Commercial fisherman starts digital publication
Peninsula commercial fisherman Mr Dane Van Der Neut has started an online publication to publicise the interests of the commercial fishing industry.
"I started Commercial Fishing Media to raise awareness of the plight of Australian professional fishermen and to help gain recognition for consumers as key stakeholders in the marine resource.
"I will be starting a fortnightly program covering seafood, fishing politics, cross sector unity and will take live callers on commercialfishingradio.com.
"The program will be aired on Facebook live and will be uploaded to YouTube as well," he said.
"Historically professional fishing has been a very proud tradition.
"There is something quite special about making it your life purpose to feed a nation," Mr Van Der neut said.
"As the true custodians of the marine resource, our professional fishing families have improved their methods of harvest for decades by regulation, legislation and self-preservation.
"These factors have improved the long-term sustainability for seafood consumption in Australia and have made us one of the most sustainable in the world.
"Our small scale and family heritage is under threat and has been for decades with politicians and bureaucrats legislating to benefit radical minority groups, subsequently removing the Australian public's rights to eat locally caught seafood.
"Extreme environmentalists and recreational fishing lobbyists have undermined the continued efforts of the professional fishermen.

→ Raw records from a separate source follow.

CaOsO$_{2}$Se [P4/mmm]
functional: SevenNet-0 (machine-learned potential)
G$_{VRH}$: 21.19 GPa
modulus of elasticity (Hill average): 60.24 GPa
single-crystal elastic constant C11: 247.2 GPa
single-crystal elastic constant C12: 217.7 GPa
single-crystal elastic constant C13: 66.03 GPa
single-crystal elastic constant C33: 123.8 GPa

LiH [Fm-3m], biaxially strained by -2% in the (001) plane
functional: GGA-PBEsol
theoretical density: 0.873 g/cm³
average nearest-neighbor distance: 1.947 Å
shortest Li–neighbor distance in the first coordination shell: 1.947 Å
maximum distance from Li to its first-shell neighbors: 1.995 Å
ε$_{⊥}$ (normal to the (001) plane): 0.439 %
measured: unstrained LiH (Fm-3m): density = 0.78 g/cm³ (relative density)

CdZnSSe [P3m1], +0.5% biaxial strain in the (0001) plane
functional: PET-OMat-S (machine-learned potential)
V/N: 25.0 Å^3/atom

ordered Sc$_{0.5}$In$_{0.5}$N [R-3m], pressure: 8 GPa
functional: GGA-PBEsol
calculated energy band gap: 1.83 eV

Rb$_{2}$Te [P6$_{3}$/mmc], pressure: 3 GPa
functional: DFT-LDA
hole eff. mass (directional harmonic avg.): 0.373 m0

HfNbGe$_{4}$ [F222], biaxially strained by +3% in the (001) plane
functional: GGA-PBE
electronic DOS in a window of about ±0.2 eV centered on the Fermi energy: 0.332 states/eV per atom
energy difference ΔE with respect to the unstrained lattice: 19.63 meV per atom
average in-plane stress (σ$_{xx}$ + σ$_{yy}$)/2 (tensile > 0): 6.071 GPa

Cd2As3I [C2/c]
functional: HSE06@PBE
calculated smallest valence-to-conduction band gap at the same k-point: 1.640 eV

HfCl$_{4}$ [P2/c]
functional: GLLB-SC
remark: doubtful
hole eff. mass (directional harmonic avg.): 1.794 m0

cubic BaTiO$_{3}$, +1.2% shear deformation between [001] and [110]
functional: GGA-PBE
energy difference ΔE with respect to the unstrained lattice: 0.684 meV per atom
shear stress component: 1.424 GPa

Mg$_{2}$ZnO$_{3}$ [P-3m1]
functional: GLLB-SC
conduction-band effective mass: 0.39 m0

ordered Ge$_{0.125}$Si$_{0.875}$C [P3m1], -1% uniaxial strain parallel to [0001]
functional: PET-OMAD-S+D3(BJ) (machine-learned potential)
energy difference ΔE with respect to the unstrained lattice: 1.666 meV per atom
longitudinal stress in uniaxial tension (+) or compression (−): -5.204 GPa

ordered Ti$_{0.5}$Zr$_{0.5}$Mo$_{2}$ [F-43m], pressure: 10 GPa
functional: GGA-PBEsol
electronic DOS in a window of about ±0.2 eV centered on the Fermi energy: 0.564 states/eV per atom

FePtB2 [Imma]
functional: GGA-PBEsol
magnetic moment: 0.17 μ_B/atom

ordered In$_{0.75}$Ga$_{0.25}$N [Cm], (100) in-plane biaxial strain of +2.4%, no out-of-plane cell relaxation
functional: GFN1-xTB (tight binding)
energy difference ΔE with respect to the unstrained lattice: 10.28 meV per atom
average in-plane stress (σ$_{xx}$ + σ$_{yy}$)/2 (tensile > 0): 4.025 GPa

Si$_{2}$CGe [P3m1], pressure: 2 GPa
functional: GGA-PBEsol
V/N: 14.7 Å^3/atom

Fe$_{6}$PtNi [P4/mmm], biaxially strained by +2% in the (001) plane
functional: TPSS
magnetic moment: 2.16 μ_B/atom

NiRu$_{2}$Co [P-6m2]
functional: MACE-MPA-0 (machine-learned potential)
B$_{0}$: 251 GPa

Sb3Ga2PAs4 [R3m]
functional: PET-OMat-S (machine-learned potential)
remark: doubtful: the cells may differ in a second way, such as a distortion that only some of them made, so their differences needn't come from the stated change
B$_{0}$: 44 GPa

Na2CuClBr2 [P3m1]
functional: rSCAN
remark: doubtful: it includes the strain energy of another functional's geometry
formation enthalpy: -1.37 eV/atom

fluorite-type PtGa$_{2}$ [Fm-3m], in the unit cell of PtAl$_{2}$
functional: GGA-PBEsol
electronic DOS in a window of about ±0.2 eV centered on the Fermi energy: 0.375 states/eV per atom
average v$_{F}$: 10.71 10⁵ m/s

LiCuVO$_{4}$ [Imma]
functional: r²SCAN
magnetic moment: 0.14 μ_B/atom
measured: saturation moment per atom = 0.1643 μB (single crystal, in a saturating field, along c, 1.3 K, pulsed-field magnetisation)

MgCd$_{2}$ZnS$_{4}$ [P3m1], biaxially strained by +0.5% in the (0001) plane
functional: GGA-PBEsol
ε$_{⊥}$ (normal to the (0001) plane): -0.402 %

BaAl$_{4}$ [I4/mmm]
functional: DFT-LDA
min. optical phonon freq. at Γ (imag. as negative): 79.24 cm-1

TiGe$_{2}$ [Immm]
functional: GGA-PBEsol
V/N: 15.7 Å^3/atom
measured: TiGe2 (Fddd): volume = 15.97 Å³/atom (diffraction)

[r²SCAN+SOC] Rb2HgSnSe4 [I-42m]: spin-splitting energy ΔE (VB) = 0.00 meV, valence-band spin-splitting constant = 0.05 eV Å, spin splitting of the conduction band = 0.00 meV
[r²SCAN+SOC] RaAl2Sb2O7 [R32]: spin-splitting energy ΔE (VB) = 3 meV, valence-band spin-splitting constant = 0.06 eV Å, spin splitting of the conduction band = 8 meV
[r²SCAN+SOC] C30H26F8S2 [P-1]: spin-splitting energy ΔE (VB) = 0.00 meV, valence-band spin-splitting constant = 0.00 eV Å, spin splitting of the conduction band = 0.00 meV, spin-splitting coefficient αCB = 0.00 eV Å
[r²SCAN+SOC] LaInPo2 [Amm2]: spin-splitting energy ΔE (VB) = 61 meV, spin splitting of the conduction band = 13 meV, spin-splitting coefficient αCB = 0.97 eV Å
[r²SCAN+SOC] TlTaOCl4 [C2]: spin-splitting energy ΔE (VB) = 0.00 meV, spin splitting of the conduction band = 0.00 meV, spin-splitting coefficient αCB = 0.07 eV Å
[r²SCAN+SOC] CsCdAuSe2 [Cmme]: spin-splitting energy ΔE (VB) = 0.00 meV, valence-band spin-splitting constant = 0.00 eV Å, spin splitting of the conduction band = 0.00 meV, spin-splitting coefficient αCB = 0.00 eV Å
[r²SCAN+SOC] Rb2Ge4O7 [P-3m1]: spin-splitting energy ΔE (VB) = 0.00 meV, valence-band spin-splitting constant = 0.00 eV Å, spin splitting of the conduction band = 0.00 meV, spin-splitting coefficient αCB = 0.00 eV Å
[r²SCAN+SOC] Rb2KNaO2 [Ibam]: spin-splitting energy ΔE (VB) = 0.00 meV, valence-band spin-splitting constant = 0.00 eV Å, spin splitting of the conduction band = 0.00 meV, spin-splitting coefficient αCB = 0.00 eV Å
[r²SCAN+SOC] PbAc2MgO6 [P21/c]: spin-splitting energy ΔE (VB) = 0.00 meV, valence-band spin-splitting constant = 0.00 eV Å, spin splitting of the conduction band = 0.00 meV, spin-splitting coefficient αCB = 0.00 eV Å
[r²SCAN+SOC] K4HCl2F [P2/m]: spin-splitting energy ΔE (VB) = 0.00 meV, valence-band spin-splitting constant = 0.00 eV Å, spin splitting of the conduction band = 0.00 meV, spin-splitting coefficient αCB = 0.00 eV Å
[r²SCAN+SOC] RbLi2VS4 [Ama2]: spin-splitting energy ΔE (VB) = 0.00 meV, spin splitting of the conduction band = 0.00 meV
[r²SCAN+SOC] K2CuGeBr5 [Cmc21]: spin-splitting energy ΔE (VB) = 32 meV, valence-band spin-splitting constant = 0.37 eV Å, spin splitting of the conduction band = 0.00 meV
[r²SCAN+SOC] Ba6Lu2W3O18 [R-3m]: spin-splitting energy ΔE (VB) = 0.00 meV, valence-band spin-splitting constant = 0.00 eV Å, spin splitting of the conduction band = 0.00 meV, spin-splitting coefficient αCB = 0.00 eV Å
[r²SCAN+SOC] TaNiGa [F-43m]: spin-splitting energy ΔE (VB) = 0.00 meV, valence-band spin-splitting constant = 0.05 eV Å, spin splitting of the conduction band = 7 meV, spin-splitting coefficient αCB = 0.33 eV Å
[r²SCAN+SOC] CsMgAsCl6 [P312]: spin-splitting energy ΔE (VB) = 10 meV, spin splitting of the conduction band = 170 meV
[r²SCAN+SOC] La3N2Br3 [Cmcm]: spin-splitting energy ΔE (VB) = 0.00 meV, valence-band spin-splitting constant = 0.00 eV Å, spin splitting of the conduction band = 0.00 meV, spin-splitting coefficient αCB = 0.00 eV Å
[r²SCAN+SOC] Li4AuI5 [R3m]: spin-splitting energy ΔE (VB) = 0.00 meV, spin splitting of the conduction band = 4 meV, spin-splitting coefficient αCB = 0.30 eV Å
[r²SCAN+SOC] C19H12ClN3O [P-1]: spin-splitting energy ΔE (VB) = 0.00 meV, valence-band spin-splitting constant = 0.00 eV Å, spin splitting of the conduction band = 0.00 meV, spin-splitting coefficient αCB = 0.00 eV Å
[r²SCAN+SOC] AuSH [Aem2]: spin-splitting energy ΔE (VB) = 0.00 meV, valence-band spin-splitting constant = 0.13 eV Å, spin splitting of the conduction band = 150 meV, spin-splitting coefficient αCB = 1.2 eV Å
[r²SCAN+SOC] ZrAs8O18 [C2/c]: spin-splitting energy ΔE (VB) = 0.00 meV, valence-band spin-splitting constant = 0.00 eV Å, spin splitting of the conduction band = 0.00 meV, spin-splitting coefficient αCB = 0.00 eV Å
[r²SCAN+SOC] KNaSnF6 [Pna21]: spin-splitting energy ΔE (VB) = 0.00 meV, spin splitting of the conduction band = 0.00 meV
[r²SCAN+SOC] KBi2SbO6 [R3]: spin-splitting energy ΔE (VB) = 24 meV, valence-band spin-splitting constant = 0.14 eV Å, spin splitting of the conduction band = 550 meV
[r²SCAN+SOC] CaZr(PO4)2 [C2/m]: spin-splitting energy ΔE (VB) = 0.00 meV, valence-band spin-splitting constant = 0.00 eV Å, spin splitting of the conduction band = 0.00 meV, spin-splitting coefficient αCB = 0.00 eV Å
[r²SCAN+SOC] C3H12NNaO8P2 [P-1]: spin-splitting energy ΔE (VB) = 0.00 meV, valence-band spin-splitting constant = 0.00 eV Å, spin splitting of the conduction band = 0.00 meV, spin-splitting coefficient αCB = 0.00 eV Å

"In the early 2000s, a shift occurred, which started the transition of the recreational sector from a community to an industry.
"The recreational industry began to lobby government for the access of professional fishermen and seafood consumers to be removed.
"This became a reality when Eddie Obeid was Minister, creating 33 Recreational Fishing Only Havens in NSW, which removed the public's access to over five million servings of locally caught seafood each year.
"The environmental lobby also had success in the creation of several Marine Parks throughout Australia, the success was widely stated by the lobby groups, what wasn't stated was the heartache felt by the families that were bullied and discriminated against through the process and also the locally caught seafood servings lost, which was in the multiple millions.
"Since 2004 consumers have lost access to over 330 million servings of Australian locally caught seafood per year.
"Election campaigns will heat up with more propaganda from the extremist recreational fishing lobby.
"New South Wales consumers could potentially lose a further 30 million servings of locally caught seafood per year through a grossly mismanaged reform process."